There are two ways to configure the list of domains for which this service will obtain certificates. It can be statically configured with the DOMAINS environment variable. The service will also read the com.danieldent.rancher-lets-encrypt.hosts label of other services in the environment.

For example, if a service is created in the same rancher environment as this service with the com.danieldent.rancher-lets-encrypt.hosts label set to example.com,example.net, this service will observe the existence of that label and add example.com and example.net to the list of domains for which it will automatically obtain and renew certificates.

Certificate Workflows

"staging" refers to Let's Encrypt staging API. "production" refers to Let's Encrypt production API.

This flowchart/execution diagram shows all the cases the service deals with, and how it responds to different stages.

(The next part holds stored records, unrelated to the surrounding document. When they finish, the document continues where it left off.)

Relaxed point defects in SiGa2S2 (P-3m1)

Each is one defect in a periodic cell, named by the atoms that it adds and removes. Nearby atoms may have rearranged, and its site needn't be the most stable one. Unless it was free, the lattice is the bulk crystal's, which may come from another functional.

S in place of one Ga atom (Ga27S29Si14, charge -2, atomic moments summing to 0.6 μB), relaxed in r2SCAN+rVV10:
70
Lattice="-7.3035 -6.3251 0 1.8259 -9.4876 0 -3.6518 0 18.5337" pbc="T T T"
Si -5.541 -13.776 0.232
Si -3.678 -10.572 0.5
Si -0.045 -10.532 0.462
Si -5.482 -7.353 0.518
Si -1.834 -7.392 0.464
Si -3.706 -4.254 0.516
Si -0.011 -4.214 0.497
S -5.364 -14.219 2.257
Ga -3.722 -10.591 2.921
Ga -0.046 -10.451 2.863
Ga -1.8 -7.39 2.879
Ga -5.457 -7.239 2.941
Ga 0.12 -4.19 2.906
Ga -3.675 -4.306 2.95
S -1.838 -11.628 3.846
S -3.622 -8.456 3.832
S -7.338 -8.335 3.826
S -1.717 -5.246 3.832
S -5.482 -11.384 4.048
S -0.141 -8.468 3.979
S -5.052 -5.468 4.28
S -5.473 -13.689 6.967
S -7.328 -10.534 6.984
S -3.654 -10.528 6.984
S -5.493 -7.389 6.99
S -1.837 -7.363 6.968
S -3.627 -4.191 7.002
S -1.834 -1.046 6.994
Ga -7.308 -12.654 7.995
Ga -3.648 -12.644 7.999
Ga -5.496 -9.498 8.005
Ga -1.835 -9.476 8.004
Ga -7.309 -6.312 8.001
Ga -3.663 -6.32 7.988
Ga -1.822 -3.15 8.044
Ga -7.313 -12.644 10.432
Ga -5.475 -9.49 10.437
Ga -1.825 -9.486 10.437
Ga -7.302 -6.323 10.435
Ga -3.651 -6.318 10.423
Ga -5.492 -3.148 10.434
Ga -1.825 -3.147 10.467
S -7.303 -14.76 11.479
S -5.495 -11.597 11.49
S -7.291 -8.434 11.494
S -3.65 -8.431 11.477
S -5.475 -5.267 11.469
S -1.832 -5.27 11.488
S -3.668 -2.109 11.491
S -5.532 -7.368 14.645
S -1.842 -7.394 14.647
S -7.292 -4.228 14.644
S -7.301 -10.56 14.69
S -3.668 -10.601 14.658
S -9.146 -7.429 14.656
S -3.665 -4.223 14.708
Ga -3.707 -8.46 15.631
Ga -9.137 -11.607 15.737
Ga -9.115 -5.299 15.661
Ga -5.492 -11.627 15.759
Ga -7.317 -8.444 15.762
Ga -5.495 -5.273 15.762
Ga -3.659 -2.103 15.778
Si -3.749 -8.476 17.99
Si -9.11 -5.3 18.03
Si -9.154 -11.583 18.119
Si -5.504 -11.626 18.157
Si -7.331 -8.444 18.163
Si -5.502 -5.258 18.166
Si -3.658 -2.086 18.183

S in place of one Si atom (Ga28S29Si13, charge +2), loosely relaxed in r2SCAN+rVV10:
70
Lattice="-7.3035 -6.3251 0 1.8259 -9.4876 0 -3.6518 0 18.5337" pbc="T T T"
S -5.479 -13.724 0.436
Si -3.654 -10.557 0.466
Si 0.071 -10.578 0.461
Si -5.492 -7.398 0.467
Si -1.814 -7.391 0.466
Si -0.059 -4.287 0.466
Si -3.666 -4.173 0.46
Ga -3.605 -10.538 2.856
Ga -5.482 -7.446 2.859
Ga -1.867 -7.366 2.858
Ga -3.62 -4.198 2.855
Ga -0.048 -4.232 2.861
Ga -1.802 -1.117 2.858
Ga -5.477 -13.717 3.075
S -5.476 -11.586 3.836
S -0.014 -8.452 3.832
S -5.461 -5.29 3.833
S -1.81 -11.594 3.9
S -7.292 -8.465 3.907
S -3.652 -8.446 3.898
S -1.845 -5.28 3.909
S -5.48 -13.701 6.998
S -7.305 -10.544 7.002
S -3.658 -10.544 7.007
S -5.484 -7.376 7.005
S -1.829 -7.376 7.008
S -3.653 -4.216 7.002
S -1.828 -1.05 7.007
Ga -7.305 -12.654 8.049
Ga -3.655 -12.658 8.049
Ga -5.483 -9.491 8.05
Ga -1.83 -9.493 8.048
Ga -3.658 -6.329 8.049
Ga -1.828 -3.166 8.047
Ga -7.307 -6.325 8.051
Ga -7.301 -12.65 10.482
Ga -5.473 -9.486 10.483
Ga -1.824 -9.491 10.481
Ga -7.301 -6.326 10.484
Ga -3.649 -6.328 10.481
Ga -5.478 -3.159 10.484
Ga -1.825 -3.158 10.483
S -7.302 -14.765 11.518
S -5.479 -11.599 11.526
S -7.299 -8.441 11.524
S -3.646 -8.441 11.523
S -5.475 -5.275 11.52
S -1.824 -5.273 11.519
S -3.652 -2.116 11.527
S -1.826 -7.386 14.638
S -7.318 -10.555 14.676
S -3.641 -10.548 14.678
S -9.125 -7.374 14.676
S -5.461 -7.407 14.677
S -7.321 -4.228 14.673
S -3.652 -4.248 14.666
Ga -9.135 -11.622 15.664
Ga -5.479 -11.596 15.672
Ga -7.303 -8.438 15.676
Ga -3.621 -8.433 15.664
Ga -9.155 -5.259 15.664
Ga -5.489 -5.283 15.664
Ga -3.641 -2.128 15.664
Si -9.147 -11.581 18.099
Si -5.457 -11.548 18.071
Si -3.633 -8.453 18.1
Si -7.299 -8.434 18.078
Si -9.121 -5.273 18.1
Si -5.541 -5.297 18.063
Si -3.609 -2.172 18.062

S in place of one Si atom (Ga28S29Si13, charge -2), loosely relaxed in r2SCAN+rVV10:
70
Lattice="-7.3035 -6.3251 0 1.8259 -9.4876 0 -3.6518 0 18.5337" pbc="T T T"
Si -3.826 -10.614 0.287
Si 0.064 -10.501 0.332
Si -1.55 -7.484 0.296
Si -5.426 -7.214 0.315
Si 0.073 -4.406 0.311
Si -3.944 -4.277 0.328
S -5.485 -14.122 1.474
Ga -3.681 -10.597 2.705
Ga 0.048 -10.48 2.731
Ga -1.725 -7.427 2.725
Ga -5.454 -7.313 2.717
Ga 0.048 -4.291 2.72
Ga -3.714 -4.24 2.742
Ga -5.416 -13.765 3.637
S -3.605 -8.458 3.713
S -7.269 -8.445 3.726
S -1.82 -5.281 3.738
S -1.83 -11.602 3.755
S -5.467 -11.464 4.044
S -0.126 -8.529 4.126
S -5.263 -5.389 4.153
S -5.47 -13.689 7.04
S -7.313 -10.538 7.028
S -3.639 -10.528 7.032
S -5.481 -7.38 7.03
S -1.841 -7.357 7.025
S -3.639 -4.199 7.037
S -1.822 -1.058 7.031
Ga -7.32 -12.646 8.066
Ga -3.632 -12.636 8.074
Ga -5.48 -9.492 8.06
Ga -1.814 -9.476 8.061
Ga -7.305 -6.331 8.065
Ga -3.661 -6.315 8.066
Ga -1.822 -3.159 8.084
Ga -7.306 -12.647 10.497
Ga -5.477 -9.495 10.487
Ga -1.822 -9.487 10.489
Ga -7.297 -6.323 10.493
Ga -3.654 -6.32 10.496
Ga -5.483 -3.153 10.506
Ga -1.816 -3.148 10.506
S -7.297 -14.765 11.52
S -5.488 -11.6 11.538
S -7.288 -8.434 11.533
S -3.655 -8.442 11.514
S -5.478 -5.27 11.529
S -1.827 -5.263 11.524
S -3.653 -2.109 11.532
S -1.861 -7.324 14.436
S -3.646 -10.566 14.642
S -7.273 -10.503 14.598
S -5.497 -7.335 14.608
S -7.334 -4.202 14.644
S -3.725 -4.183 14.625
S -9.151 -7.38 14.663
Ga -9.153 -11.549 15.634
Ga -3.612 -8.387 15.62
Ga -7.422 -14.68 15.677
Ga -5.491 -11.58 15.696
Ga -7.29 -8.405 15.679
Ga -5.52 -5.251 15.711
Ga -3.656 -2.102 15.744
Si -9.14 -12.015 17.965
Si -3.138 -8.349 17.982
Si -7.917 -14.527 18.064
Si -5.494 -11.575 18.1
Si -7.232 -8.417 18.082
Si -5.615 -5.303 18.12
Si -3.554 -2.198 18.164

S in place of one Si atom (Ga28S29Si13, charge +1, atomic moments summing to 0.6 μB), loosely relaxed in r2SCAN+rVV10:
70
Lattice="-7.3035 -6.3251 0 1.8259 -9.4876 0 -3.6518 0 18.5337" pbc="T T T"
S -5.505 -13.724 0.264
Si -3.688 -10.571 0.466
Si 0.056 -10.547 0.454
Si -5.498 -7.361 0.471
Si -1.797 -7.401 0.458
Si -0.038 -4.293 0.465
Si -3.701 -4.186 0.468
Ga -3.665 -10.56 2.873
Ga 0.013 -10.542 2.864
Ga -5.462 -7.388 2.881
Ga -1.803 -7.398 2.867
Ga -3.658 -4.241 2.879
Ga 0.013 -4.24 2.874
Ga -5.41 -13.715 3.096
S -1.821 -11.599 3.861
S -0.028 -8.466 3.941
S -7.298 -8.443 3.869
S -3.635 -8.445 3.868
S -1.816 -5.28 3.872
S -5.478 -11.521 3.983
S -5.372 -5.343 4.013
S -5.477 -13.7 7.014
S -7.306 -10.546 7.015
S -3.647 -10.542 7.019
S -5.483 -7.385 7.019
S -1.832 -7.374 7.015
S -3.647 -4.214 7.015
S -1.824 -1.057 7.018
Ga -7.307 -12.657 8.053
Ga -3.649 -12.656 8.054
Ga -5.478 -9.499 8.053
Ga -1.822 -9.49 8.052
Ga -7.306 -6.328 8.054
Ga -3.659 -6.328 8.051
Ga -1.825 -3.169 8.057
Ga -7.299 -12.652 10.484
Ga -5.474 -9.491 10.483
Ga -1.822 -9.493 10.482
Ga -7.298 -6.33 10.484
Ga -3.648 -6.33 10.482
Ga -5.476 -3.161 10.485
Ga -1.823 -3.158 10.486
S -7.299 -14.768 11.518
S -5.479 -11.602 11.526
S -7.297 -8.444 11.526
S -3.648 -8.443 11.522
S -5.473 -5.277 11.518
S -1.823 -5.274 11.521
S -3.652 -2.117 11.528
S -3.647 -10.577 14.65
S -1.837 -7.391 14.597
S -7.298 -10.547 14.654
S -9.132 -7.402 14.66
S -5.494 -7.388 14.653
S -7.315 -4.22 14.658
S -3.671 -4.239 14.652
Ga -9.136 -11.611 15.617
Ga -3.652 -8.446 15.606
Ga -9.154 -5.272 15.621
Ga -5.481 -11.597 15.691
Ga -7.308 -8.442 15.698
Ga -5.496 -5.279 15.686
Ga -3.648 -2.127 15.686
Si -9.156 -11.582 18.021
Si -3.652 -8.453 18.004
Si -9.137 -5.264 18.031
Si -5.469 -11.551 18.095
Si -7.309 -8.433 18.106
Si -5.548 -5.289 18.09
Si -3.616 -2.164 18.091

S in place of one Si atom (Ga28S29Si13, charge -1, atomic moments summing to 0.5 μB), loosely relaxed in r2SCAN+rVV10:
70
Lattice="-7.3035 -6.3251 0 1.8259 -9.4876 0 -3.6518 0 18.5337" pbc="T T T"
Si -3.831 -10.656 0.318
Si 0.11 -10.39 0.346
Si -1.588 -7.479 0.321
Si -3.883 -4.225 0.327
Si -5.434 -7.265 0.358
Si -0.007 -4.342 0.368
S -5.447 -13.696 1.371
Ga -3.726 -10.626 2.737
Ga 0.021 -10.531 2.75
Ga -1.769 -7.439 2.735
Ga -3.736 -4.264 2.743
Ga -5.473 -7.368 2.767
Ga 0.023 -4.3 2.779
Ga -5.49 -13.772 3.592
S -1.843 -11.621 3.746
S -3.641 -8.478 3.733
S -7.298 -8.464 3.776
S -1.857 -5.305 3.754
S -5.492 -11.486 4.088
S -0.143 -8.552 4.088
S -5.339 -5.386 4.097
S -5.477 -13.703 7.026
S -7.314 -10.552 7.023
S -3.641 -10.543 7.021
S -5.484 -7.392 7.023
S -1.842 -7.373 7.017
S -3.643 -4.212 7.021
S -1.828 -1.068 7.023
Ga -7.323 -12.66 8.059
Ga -3.638 -12.651 8.06
Ga -5.479 -9.506 8.052
Ga -1.821 -9.49 8.056
Ga -7.309 -6.344 8.056
Ga -3.663 -6.328 8.055
Ga -1.825 -3.172 8.069
Ga -7.299 -12.65 10.49
Ga -5.476 -9.497 10.481
Ga -1.822 -9.493 10.485
Ga -7.294 -6.329 10.485
Ga -3.654 -6.331 10.485
Ga -5.481 -3.159 10.492
Ga -1.821 -3.157 10.493
S -7.293 -14.769 11.51
S -5.48 -11.603 11.53
S -7.293 -8.441 11.521
S -3.654 -8.449 11.512
S -5.475 -5.275 11.518
S -1.828 -5.272 11.513
S -3.653 -2.117 11.524
S -1.806 -7.348 14.455
S -7.271 -10.519 14.624
S -9.123 -7.413 14.637
S -3.708 -4.202 14.615
S -3.628 -10.535 14.677
S -5.449 -7.364 14.661
S -7.295 -4.188 14.655
Ga -7.348 -14.73 15.631
Ga -9.148 -11.584 15.596
Ga -5.47 -11.568 15.705
Ga -7.277 -8.417 15.683
Ga -3.549 -8.376 15.668
Ga -5.493 -5.259 15.712
Ga -3.639 -2.115 15.715
Si -7.749 -14.621 18.019
Si -9.263 -11.949 17.963
Si -3.091 -8.171 18.04
Si -5.462 -11.514 18.107
Si -7.243 -8.456 18.088
Si -5.619 -5.309 18.116
Si -3.584 -2.175 18.128

Si in place of one Ga atom (Ga63S64Si33, charge +1), relaxed in r2SCAN+rVV10:
160
Lattice="14.6071 0 0 7.3035 12.6501 0 0 0 18.5337" pbc="T T T"
Si 3.662 2.114 0.421
Si 7.303 2.11 0.447
Si 10.944 2.117 0.422
Si 5.482 5.272 0.446
Si 9.124 5.273 0.447
Si 12.768 5.277 0.424
Si 16.444 5.275 0.423
Si 7.303 8.425 0.447
Si 10.95 8.429 0.448
Si 14.607 8.434 0.447
Si 18.262 8.431 0.448
Si 9.128 11.581 0.422
Si 12.781 11.594 0.447
Si 16.434 11.596 0.446
Si 20.087 11.581 0.423
Si 14.606 2.107 0.479
Ga 7.306 2.119 2.845
Si 14.609 2.109 2.846
Ga 3.686 2.159 2.805
Ga 10.922 2.157 2.805
Ga 5.492 5.279 2.842
Ga 9.12 5.279 2.842
Ga 12.726 5.277 2.807
Ga 16.494 5.281 2.806
Ga 7.308 8.419 2.842
Ga 10.95 8.429 2.845
Ga 14.61 8.433 2.841
Ga 18.272 8.43 2.845
Ga 9.111 11.54 2.805
Ga 20.114 11.544 2.806
Ga 12.784 11.6 2.841
Ga 16.441 11.6 2.84
S 1.722 1.115 3.78
S 12.887 1.117 3.782
S 14.61 4.096 3.781
S 5.458 1.064 3.875
S 9.15 1.062 3.878
S 3.661 4.224 3.891
S 7.305 4.222 3.886
S 10.949 4.221 3.891
S 5.484 7.378 3.887
S 9.129 7.378 3.888
S 12.788 7.359 3.877
S 16.431 7.362 3.878
S 7.308 10.532 3.89
S 14.612 10.544 3.879
S 10.945 10.557 3.878
S 18.279 10.557 3.876
S 3.648 2.105 7.01
S 7.304 2.107 7.014
S 10.961 2.105 7.011
S 14.608 2.109 7.022
S 5.476 5.27 7.013
S 9.132 5.27 7.013
S 12.787 5.269 7.011
S 16.429 5.269 7.011
S 7.304 8.436 7.013
S 10.957 8.434 7.014
S 14.608 8.435 7.016
S 18.258 8.434 7.014
S 9.13 11.601 7.011
S 12.783 11.596 7.015
S 16.433 11.595 7.015
S 20.085 11.601 7.01
Ga 7.304 6.326 8.049
Ga 0.001 -0.001 8.056
Ga 3.654 0 8.055
Ga 7.305 0.001 8.055
Ga 10.955 0 8.055
Ga 1.829 3.164 8.056
Ga 5.476 3.161 8.05
Ga 9.132 3.161 8.05
Ga 12.781 3.164 8.056
Ga 3.65 6.325 8.05
Ga 10.958 6.325 8.05
Ga 14.608 6.328 8.055
Ga 5.478 9.491 8.05
Ga 9.131 9.491 8.05
Ga 12.782 9.489 8.055
Ga 16.434 9.488 8.056
Ga -0.001 0 10.488
Ga 3.649 0.001 10.487
Ga 7.302 0 10.487
Ga 10.956 0.001 10.487
Ga 1.824 3.162 10.488
Ga 5.475 3.162 10.483
Ga 9.13 3.162 10.483
Ga 12.78 3.162 10.488
Ga 3.649 6.323 10.483
Ga 7.302 6.324 10.48
Ga 10.955 6.323 10.483
Ga 14.606 6.322 10.487
Ga 5.477 9.488 10.483
Ga 9.128 9.488 10.483
Ga 12.779 9.486 10.487
Ga 16.433 9.486 10.487
S 1.824 1.055 11.527
S 5.475 1.056 11.523
S 9.13 1.055 11.523
S 12.782 1.055 11.526
S 3.651 4.216 11.524
S 7.303 4.217 11.518
S 10.955 4.216 11.524
S 14.606 4.215 11.527
S 5.477 7.378 11.518
S 9.128 7.379 11.518
S 12.78 7.377 11.523
S 16.433 7.377 11.523
S 7.303 10.542 11.524
S 10.953 10.542 11.523
S 14.607 10.541 11.523
S 18.261 10.543 11.523
S 3.643 2.102 14.692
S 7.302 2.106 14.675
S 10.962 2.102 14.691
S 14.605 2.107 14.69
S 5.479 5.271 14.674
S 9.123 5.271 14.673
S 12.786 5.266 14.692
S 16.423 5.265 14.692
S 7.301 8.427 14.673
S 10.955 8.431 14.675
S 14.606 8.434 14.677
S 18.256 8.432 14.675
S 9.129 11.602 14.692
S 12.781 11.593 14.676
S 16.43 11.593 14.677
S 20.084 11.601 14.692
Ga 5.479 1.048 15.709
Ga 9.124 1.049 15.708
Ga 1.816 1.057 15.729
Ga 12.787 1.056 15.729
Ga 3.655 4.219 15.703
Ga 7.301 4.213 15.711
Ga 10.945 4.219 15.702
Ga 14.604 4.207 15.73
Ga 5.473 7.378 15.71
Ga 9.128 7.378 15.709
Ga 12.781 7.383 15.709
Ga 16.43 7.382 15.71
Ga 7.303 10.531 15.702
Ga 10.958 10.537 15.709
Ga 14.605 10.54 15.713
Ga 18.252 10.538 15.709
Si 5.488 1.049 18.105
Si 1.826 1.054 18.135
Si 9.122 1.051 18.105
Si 12.781 1.054 18.135
Si 3.664 4.224 18.096
Si 7.304 4.217 18.109
Si 10.944 4.226 18.095
Si 14.606 4.218 18.135
Si 5.479 7.378 18.109
Si 9.128 7.378 18.108
Si 12.781 7.391 18.107
Si 16.434 7.39 18.107
Si 7.305 10.526 18.096
Si 10.965 10.534 18.107
Si 14.609 10.543 18.112
Si 18.252 10.537 18.106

  • get certs from rancher API
    • local copy of cert
      • cert in rancher
        • upgrade staging cert to production
          • create cert
          • push to rancher
        • upgrade self signed cert to production
          • create cert
          • push to rancher
        • rancher cert expired
          • local cert expired
            • create cert (renew)
            • push to rancher
          • local cert not expired
            • push to rancher
      • cert not in rancher
        • local cert expired
          • create cert
          • push to rancher
        • local cert not expired
          • push to rancher
    • no local copy of cert
      • create cert
      • push to rancher

TODO

  • Add a timeout to certbot callouts, possibly by porting to python 3 (python 3 subprocess has a timeout API), or switch to an approach that doesn't involve invoking an external process.
  • Integrate with Vault or another system to have a better method for sharing private keys (Rancher's API doesn't currently like exporting private keys)
  • Refactor and simplify cert_manager() logic